-- Work instruction --
According to the phosphoric acid contract, what delivery period is specified?

-- Given passage --
------------

(*****) CONTRACTN° MP 3671 DATED APRIL 18th, 2005

EX-10.20 27 dex1020.htm PHOSPHORIC ACID CONTRACT Phosphoric Acid Contract

Exhibit 10.20

 

CONFIDENTIAL TREATMENT REQUESTED UNDER

C.F.R. SECTIONS 200.80(b)(4), 200.83 AND 230.406.

 

**** INDICATES OMITTED MATERIAL THAT IS THE

SUBJECT OF A CONFIDENTIAL TREATMENT REQUEST

FILED SEPARATELY WITH THE COMMISSION.

 

THE OMITTED MATERIAL HAS BEEN FILED

SEPARATELY WITH THE COMMISSION.

 

 

  

 

(*****) CONTRACT N° MP 3671

 

DATED APRIL 18th, 2005

 

DELIVERY PERIOD    :    from April 1st to December 31st, 2005.
BUYER    :   

INNOPHOS FOSFATADOS DE MEXICO, S DE R.L. DE CV. (INNOPHOS FM)

Domicilio Conocido S/N Complejo Industrial Pajaritos Carretera a Villahermosa KM.5 Coatzacoalcos;

Veracruz. C.P.96380

          MEXICO

 


  

 

(*****) CONTRACT N° MP 3671

DATED APRIL 18th, 2005

 

PHOSPHORIC ACID CONTRACT

(*****)

 

Between the undersigned:

 

MAROC PHOSPHORE SA (MP)

2, Rue Al Abtal – Hay Erraha – CASABLANCA

MOROCCO

 

represented by its President Director General

Mr. Mourad CHERIF

 

hereinafter called “the Seller”

 

on the one part,

 

and:

 

INNOPHOS FOSFATADOS DE MEXICO, S DE R.L. DE CV. (INNOPHOS FM)

Domicilio Conocido S/N Complejo Industrial

Pajaritos Carretera a Villahermosa KM.5

Coatzacoalcos;

Veracruz. C.P.96380

MEXICO

 

hereinafter called “the Buyer”

 

on the other part.

 

It has been agreed as follows:

 

MAROC PHOSPHORE S.A. sells to the Buyer, who accepts, phosphoric acid under General Conditions governing (*****) attached hereto as schedule 1, and which constitute an integral part of this contract, unless otherwise expressly stipulated in the particular conditions hereafter.

 

PARTICULAR CONDITIONS

 

1. PRODUCT

 

Phosphoric acid as per specifications attached hereto as schedule 2.

------------

-- Data under study --
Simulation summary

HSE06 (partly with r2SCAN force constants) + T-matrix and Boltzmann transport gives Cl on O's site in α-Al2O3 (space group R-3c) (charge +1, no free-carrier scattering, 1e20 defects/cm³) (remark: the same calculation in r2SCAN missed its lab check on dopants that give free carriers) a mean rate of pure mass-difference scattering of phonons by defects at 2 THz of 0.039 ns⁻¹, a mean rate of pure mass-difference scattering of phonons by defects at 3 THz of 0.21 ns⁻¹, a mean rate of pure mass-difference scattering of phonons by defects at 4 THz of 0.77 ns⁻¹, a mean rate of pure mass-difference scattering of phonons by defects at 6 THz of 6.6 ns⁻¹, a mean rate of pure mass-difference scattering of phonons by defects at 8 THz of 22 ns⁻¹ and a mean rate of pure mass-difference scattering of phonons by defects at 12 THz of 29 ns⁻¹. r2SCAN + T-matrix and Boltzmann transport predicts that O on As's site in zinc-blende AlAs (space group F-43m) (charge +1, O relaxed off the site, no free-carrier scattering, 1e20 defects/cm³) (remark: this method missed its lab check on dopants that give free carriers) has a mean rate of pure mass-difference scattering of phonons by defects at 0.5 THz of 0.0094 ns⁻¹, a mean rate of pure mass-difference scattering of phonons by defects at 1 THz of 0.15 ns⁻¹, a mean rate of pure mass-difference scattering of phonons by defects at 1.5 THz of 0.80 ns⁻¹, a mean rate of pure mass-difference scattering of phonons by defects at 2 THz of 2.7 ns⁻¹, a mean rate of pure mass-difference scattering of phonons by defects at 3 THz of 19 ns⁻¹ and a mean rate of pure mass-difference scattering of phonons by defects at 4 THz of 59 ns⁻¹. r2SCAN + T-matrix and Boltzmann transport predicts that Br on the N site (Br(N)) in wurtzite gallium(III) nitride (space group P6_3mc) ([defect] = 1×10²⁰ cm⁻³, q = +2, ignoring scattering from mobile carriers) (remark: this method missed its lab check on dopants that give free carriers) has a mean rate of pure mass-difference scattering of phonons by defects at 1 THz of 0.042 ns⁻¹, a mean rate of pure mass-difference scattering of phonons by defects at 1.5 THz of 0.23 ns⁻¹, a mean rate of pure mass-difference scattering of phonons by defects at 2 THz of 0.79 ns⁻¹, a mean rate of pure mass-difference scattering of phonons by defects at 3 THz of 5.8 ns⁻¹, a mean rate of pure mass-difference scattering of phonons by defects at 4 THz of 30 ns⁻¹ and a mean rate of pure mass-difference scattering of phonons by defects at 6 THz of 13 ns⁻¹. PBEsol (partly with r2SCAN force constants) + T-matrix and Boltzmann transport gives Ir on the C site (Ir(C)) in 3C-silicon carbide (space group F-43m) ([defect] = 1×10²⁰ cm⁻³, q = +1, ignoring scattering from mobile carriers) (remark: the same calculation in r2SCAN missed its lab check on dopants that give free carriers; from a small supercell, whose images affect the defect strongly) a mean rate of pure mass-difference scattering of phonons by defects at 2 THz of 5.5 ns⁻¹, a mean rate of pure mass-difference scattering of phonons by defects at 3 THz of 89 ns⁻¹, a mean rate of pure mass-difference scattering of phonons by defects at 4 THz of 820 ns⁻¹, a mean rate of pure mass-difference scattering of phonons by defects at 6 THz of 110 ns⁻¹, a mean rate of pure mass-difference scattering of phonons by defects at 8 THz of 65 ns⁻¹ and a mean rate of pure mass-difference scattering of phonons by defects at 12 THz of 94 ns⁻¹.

------------

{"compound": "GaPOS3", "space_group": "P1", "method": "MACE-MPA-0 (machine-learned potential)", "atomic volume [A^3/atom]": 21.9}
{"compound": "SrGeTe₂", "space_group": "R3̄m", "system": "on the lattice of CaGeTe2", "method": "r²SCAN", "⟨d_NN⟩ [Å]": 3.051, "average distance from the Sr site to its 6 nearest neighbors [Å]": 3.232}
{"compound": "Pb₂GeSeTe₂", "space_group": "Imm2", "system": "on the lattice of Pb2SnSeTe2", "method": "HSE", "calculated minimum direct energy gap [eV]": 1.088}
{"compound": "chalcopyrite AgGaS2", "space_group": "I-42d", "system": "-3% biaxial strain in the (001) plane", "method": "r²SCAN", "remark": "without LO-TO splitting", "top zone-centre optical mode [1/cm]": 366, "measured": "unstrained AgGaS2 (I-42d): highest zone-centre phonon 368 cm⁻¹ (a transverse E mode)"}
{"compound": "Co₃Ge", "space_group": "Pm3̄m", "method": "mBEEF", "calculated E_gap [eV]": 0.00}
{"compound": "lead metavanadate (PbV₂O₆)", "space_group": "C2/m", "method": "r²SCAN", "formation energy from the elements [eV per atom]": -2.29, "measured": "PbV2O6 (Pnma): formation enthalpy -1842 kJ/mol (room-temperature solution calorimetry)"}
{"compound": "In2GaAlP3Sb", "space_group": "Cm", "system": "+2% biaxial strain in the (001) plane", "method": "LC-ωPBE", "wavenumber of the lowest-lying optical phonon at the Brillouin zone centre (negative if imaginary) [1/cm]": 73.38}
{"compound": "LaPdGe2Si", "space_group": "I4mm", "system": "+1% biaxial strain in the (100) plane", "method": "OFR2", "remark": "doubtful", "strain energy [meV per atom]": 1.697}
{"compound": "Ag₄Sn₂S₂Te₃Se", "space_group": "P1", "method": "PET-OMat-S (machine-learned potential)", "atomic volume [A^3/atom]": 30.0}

------------

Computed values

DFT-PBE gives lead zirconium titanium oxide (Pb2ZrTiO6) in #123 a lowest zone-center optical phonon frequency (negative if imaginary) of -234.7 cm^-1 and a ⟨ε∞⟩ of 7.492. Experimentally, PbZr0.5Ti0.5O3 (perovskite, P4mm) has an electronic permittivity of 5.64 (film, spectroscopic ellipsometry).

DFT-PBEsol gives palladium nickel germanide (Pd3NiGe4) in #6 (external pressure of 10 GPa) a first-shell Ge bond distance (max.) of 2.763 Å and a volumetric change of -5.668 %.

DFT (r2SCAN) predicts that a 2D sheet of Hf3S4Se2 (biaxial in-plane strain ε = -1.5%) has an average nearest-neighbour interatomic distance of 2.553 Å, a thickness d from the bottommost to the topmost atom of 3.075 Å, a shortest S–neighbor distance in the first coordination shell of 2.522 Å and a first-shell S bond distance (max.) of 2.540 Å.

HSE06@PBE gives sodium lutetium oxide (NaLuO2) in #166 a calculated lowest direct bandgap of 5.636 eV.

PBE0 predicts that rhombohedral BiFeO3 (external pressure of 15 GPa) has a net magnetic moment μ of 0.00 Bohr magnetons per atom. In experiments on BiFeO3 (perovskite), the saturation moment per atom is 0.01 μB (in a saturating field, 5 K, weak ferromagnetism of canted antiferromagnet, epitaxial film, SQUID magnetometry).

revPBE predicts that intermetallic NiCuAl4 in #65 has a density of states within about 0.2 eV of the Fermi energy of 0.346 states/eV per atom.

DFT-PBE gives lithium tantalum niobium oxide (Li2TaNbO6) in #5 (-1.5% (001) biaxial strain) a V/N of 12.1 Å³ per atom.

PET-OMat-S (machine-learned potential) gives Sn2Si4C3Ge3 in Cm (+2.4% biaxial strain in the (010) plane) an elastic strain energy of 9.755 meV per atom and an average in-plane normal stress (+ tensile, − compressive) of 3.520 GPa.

------------

-- Written solution --
From April 1st to December 31st, 2005.